=== Source passage ===

Date: 2008-10-15 10:36:35.0
Author: Jon Evans

Electric car
A plug-in hybrid electric car.
Photo courtesy DOE/NREL.

Will cellulosic ethanol truly be the panacea promised by the biofuel industry: a plentiful, environmentally-friendly fuel that doesn’t endanger food supplies? Probably not, say three Danish chemical engineers, who argue that there are much more effective and environmentally-beneficial ways to utilise plant biomass than transforming it into ethanol.

Their reasoning is based on the realisation that one important factor has been ignored by all the many studies exploring the environmental costs and benefits of biofuels: that there is only so much plant biomass to go around. Furthermore, the demands placed on biomass are set to rise as plants are increasingly used to produce liquid biofuels, biogas, heat, electricity and chemicals, as well as still being required for food.

To make their case, the three chemical engineers, led by Henrik Wenzel at the University of Southern Denmark, compared the theoretical maximum amount of plant biomass available around the world for energy use with the amount that would be needed to replace mankind’s yearly demand for fossil fuels. Looking ahead to 2030, they found that, depending on which estimates for biomass availability they used, plant biomass could only ever meet 17–62% of the world’s projected fossil fuel needs.

===

* [Goal of the exercise] From the article on cellulosic ethanol, list every use of plant biomass that it names as placing demands on the biomass supply.

=== Excerpted records ===

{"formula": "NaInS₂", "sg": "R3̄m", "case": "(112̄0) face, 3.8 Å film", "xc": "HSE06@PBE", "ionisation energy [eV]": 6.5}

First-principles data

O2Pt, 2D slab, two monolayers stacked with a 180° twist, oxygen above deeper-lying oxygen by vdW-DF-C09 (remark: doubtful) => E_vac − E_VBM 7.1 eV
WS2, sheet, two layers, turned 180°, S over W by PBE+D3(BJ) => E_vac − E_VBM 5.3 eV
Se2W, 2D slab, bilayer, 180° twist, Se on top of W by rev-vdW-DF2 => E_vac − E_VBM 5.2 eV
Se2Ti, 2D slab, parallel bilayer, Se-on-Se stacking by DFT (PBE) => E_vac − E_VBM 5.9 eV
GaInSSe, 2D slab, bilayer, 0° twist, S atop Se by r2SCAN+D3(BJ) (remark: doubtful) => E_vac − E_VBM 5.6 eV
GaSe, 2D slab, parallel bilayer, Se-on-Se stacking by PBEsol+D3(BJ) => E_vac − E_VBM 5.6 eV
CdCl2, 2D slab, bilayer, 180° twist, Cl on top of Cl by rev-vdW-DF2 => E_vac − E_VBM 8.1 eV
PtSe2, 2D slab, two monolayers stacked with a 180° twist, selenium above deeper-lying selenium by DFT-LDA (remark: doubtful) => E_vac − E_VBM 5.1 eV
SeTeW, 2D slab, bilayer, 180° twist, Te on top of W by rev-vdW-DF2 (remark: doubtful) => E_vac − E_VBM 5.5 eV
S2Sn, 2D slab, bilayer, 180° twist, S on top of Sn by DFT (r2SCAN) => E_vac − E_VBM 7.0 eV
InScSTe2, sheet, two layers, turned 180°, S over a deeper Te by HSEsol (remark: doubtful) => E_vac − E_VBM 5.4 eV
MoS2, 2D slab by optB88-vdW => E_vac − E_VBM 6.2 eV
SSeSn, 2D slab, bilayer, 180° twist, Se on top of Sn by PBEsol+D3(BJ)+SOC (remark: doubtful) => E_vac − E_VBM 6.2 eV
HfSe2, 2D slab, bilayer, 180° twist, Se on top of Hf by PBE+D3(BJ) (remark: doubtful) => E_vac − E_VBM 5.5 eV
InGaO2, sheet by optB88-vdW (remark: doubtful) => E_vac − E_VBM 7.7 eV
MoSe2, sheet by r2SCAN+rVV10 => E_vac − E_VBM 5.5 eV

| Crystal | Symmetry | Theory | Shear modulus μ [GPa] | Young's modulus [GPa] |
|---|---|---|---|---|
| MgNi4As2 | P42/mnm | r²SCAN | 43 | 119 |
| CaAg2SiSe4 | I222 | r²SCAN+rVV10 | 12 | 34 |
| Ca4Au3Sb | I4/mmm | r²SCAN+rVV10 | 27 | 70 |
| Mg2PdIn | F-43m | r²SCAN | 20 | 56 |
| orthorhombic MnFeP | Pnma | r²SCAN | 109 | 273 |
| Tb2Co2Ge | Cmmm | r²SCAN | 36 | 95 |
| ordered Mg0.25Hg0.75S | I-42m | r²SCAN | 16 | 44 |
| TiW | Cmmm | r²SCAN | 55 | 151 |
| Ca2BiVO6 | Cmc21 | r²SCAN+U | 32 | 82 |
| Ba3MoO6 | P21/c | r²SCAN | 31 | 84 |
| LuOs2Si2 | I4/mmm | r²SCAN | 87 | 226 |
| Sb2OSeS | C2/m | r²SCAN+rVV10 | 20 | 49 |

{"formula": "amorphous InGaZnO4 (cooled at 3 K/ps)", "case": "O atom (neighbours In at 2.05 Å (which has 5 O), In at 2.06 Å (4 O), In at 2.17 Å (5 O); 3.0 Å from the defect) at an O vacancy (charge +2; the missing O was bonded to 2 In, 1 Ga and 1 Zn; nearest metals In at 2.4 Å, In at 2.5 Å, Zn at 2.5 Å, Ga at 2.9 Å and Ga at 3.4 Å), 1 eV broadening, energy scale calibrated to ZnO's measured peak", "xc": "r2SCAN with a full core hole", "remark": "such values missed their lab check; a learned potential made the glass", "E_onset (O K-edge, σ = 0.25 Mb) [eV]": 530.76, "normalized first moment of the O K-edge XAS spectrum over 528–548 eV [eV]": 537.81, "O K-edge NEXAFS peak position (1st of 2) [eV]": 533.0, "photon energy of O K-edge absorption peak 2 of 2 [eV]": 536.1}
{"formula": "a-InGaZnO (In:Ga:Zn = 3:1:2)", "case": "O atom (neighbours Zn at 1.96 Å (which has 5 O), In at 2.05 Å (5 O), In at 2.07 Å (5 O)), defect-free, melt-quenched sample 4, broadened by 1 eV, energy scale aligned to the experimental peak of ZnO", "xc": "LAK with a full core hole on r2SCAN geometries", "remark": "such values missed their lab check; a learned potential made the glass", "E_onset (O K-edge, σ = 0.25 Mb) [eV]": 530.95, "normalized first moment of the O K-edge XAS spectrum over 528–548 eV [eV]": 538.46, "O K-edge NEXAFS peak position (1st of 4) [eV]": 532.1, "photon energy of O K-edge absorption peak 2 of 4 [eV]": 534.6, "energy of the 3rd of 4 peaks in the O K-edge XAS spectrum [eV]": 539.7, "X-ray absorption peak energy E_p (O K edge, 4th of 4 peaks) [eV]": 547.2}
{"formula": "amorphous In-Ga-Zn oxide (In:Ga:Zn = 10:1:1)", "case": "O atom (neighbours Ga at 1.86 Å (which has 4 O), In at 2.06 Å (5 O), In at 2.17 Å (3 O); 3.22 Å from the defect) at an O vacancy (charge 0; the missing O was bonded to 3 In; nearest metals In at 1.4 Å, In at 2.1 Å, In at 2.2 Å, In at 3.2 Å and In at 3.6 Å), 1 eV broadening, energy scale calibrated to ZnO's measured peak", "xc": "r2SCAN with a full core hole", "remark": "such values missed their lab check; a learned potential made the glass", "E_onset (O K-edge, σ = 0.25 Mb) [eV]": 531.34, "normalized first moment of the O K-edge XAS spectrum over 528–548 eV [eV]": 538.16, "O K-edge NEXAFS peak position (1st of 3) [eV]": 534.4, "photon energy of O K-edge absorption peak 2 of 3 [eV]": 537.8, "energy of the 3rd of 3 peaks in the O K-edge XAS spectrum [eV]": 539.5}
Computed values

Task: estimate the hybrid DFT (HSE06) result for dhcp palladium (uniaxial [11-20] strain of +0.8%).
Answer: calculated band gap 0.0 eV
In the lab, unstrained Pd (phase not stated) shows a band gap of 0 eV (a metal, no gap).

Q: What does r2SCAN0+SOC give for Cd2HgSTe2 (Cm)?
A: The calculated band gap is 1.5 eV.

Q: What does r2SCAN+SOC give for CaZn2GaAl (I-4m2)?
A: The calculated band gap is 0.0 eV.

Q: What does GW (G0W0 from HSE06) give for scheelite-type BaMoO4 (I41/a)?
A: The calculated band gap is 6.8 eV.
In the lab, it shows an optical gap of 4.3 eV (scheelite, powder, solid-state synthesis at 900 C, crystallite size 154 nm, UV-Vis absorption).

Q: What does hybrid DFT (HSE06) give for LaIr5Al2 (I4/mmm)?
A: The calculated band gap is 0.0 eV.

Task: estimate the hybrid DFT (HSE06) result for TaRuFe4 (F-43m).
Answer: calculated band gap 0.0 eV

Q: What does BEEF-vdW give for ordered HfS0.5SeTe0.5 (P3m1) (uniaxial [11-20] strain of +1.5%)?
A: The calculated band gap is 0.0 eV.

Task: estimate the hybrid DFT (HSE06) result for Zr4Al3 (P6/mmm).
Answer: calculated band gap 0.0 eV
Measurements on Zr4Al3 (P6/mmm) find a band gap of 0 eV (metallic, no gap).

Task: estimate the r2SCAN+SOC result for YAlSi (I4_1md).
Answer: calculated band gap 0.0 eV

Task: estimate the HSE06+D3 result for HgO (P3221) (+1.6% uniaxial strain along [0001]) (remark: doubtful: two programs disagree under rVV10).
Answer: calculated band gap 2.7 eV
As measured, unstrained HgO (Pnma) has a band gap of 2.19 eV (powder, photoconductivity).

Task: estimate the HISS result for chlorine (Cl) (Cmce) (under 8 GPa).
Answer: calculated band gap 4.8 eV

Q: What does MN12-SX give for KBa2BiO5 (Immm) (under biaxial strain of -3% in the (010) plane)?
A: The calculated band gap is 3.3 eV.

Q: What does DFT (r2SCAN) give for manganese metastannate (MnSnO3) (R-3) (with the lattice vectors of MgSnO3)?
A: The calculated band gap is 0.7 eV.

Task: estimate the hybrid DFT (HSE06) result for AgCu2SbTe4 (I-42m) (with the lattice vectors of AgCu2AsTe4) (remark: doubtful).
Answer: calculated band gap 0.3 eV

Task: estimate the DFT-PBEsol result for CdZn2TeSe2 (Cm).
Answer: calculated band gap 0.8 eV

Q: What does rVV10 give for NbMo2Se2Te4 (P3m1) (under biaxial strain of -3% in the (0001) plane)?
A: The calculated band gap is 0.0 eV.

===

* [Exercise result] Liquid biofuels, biogas, heat, electricity, chemicals, food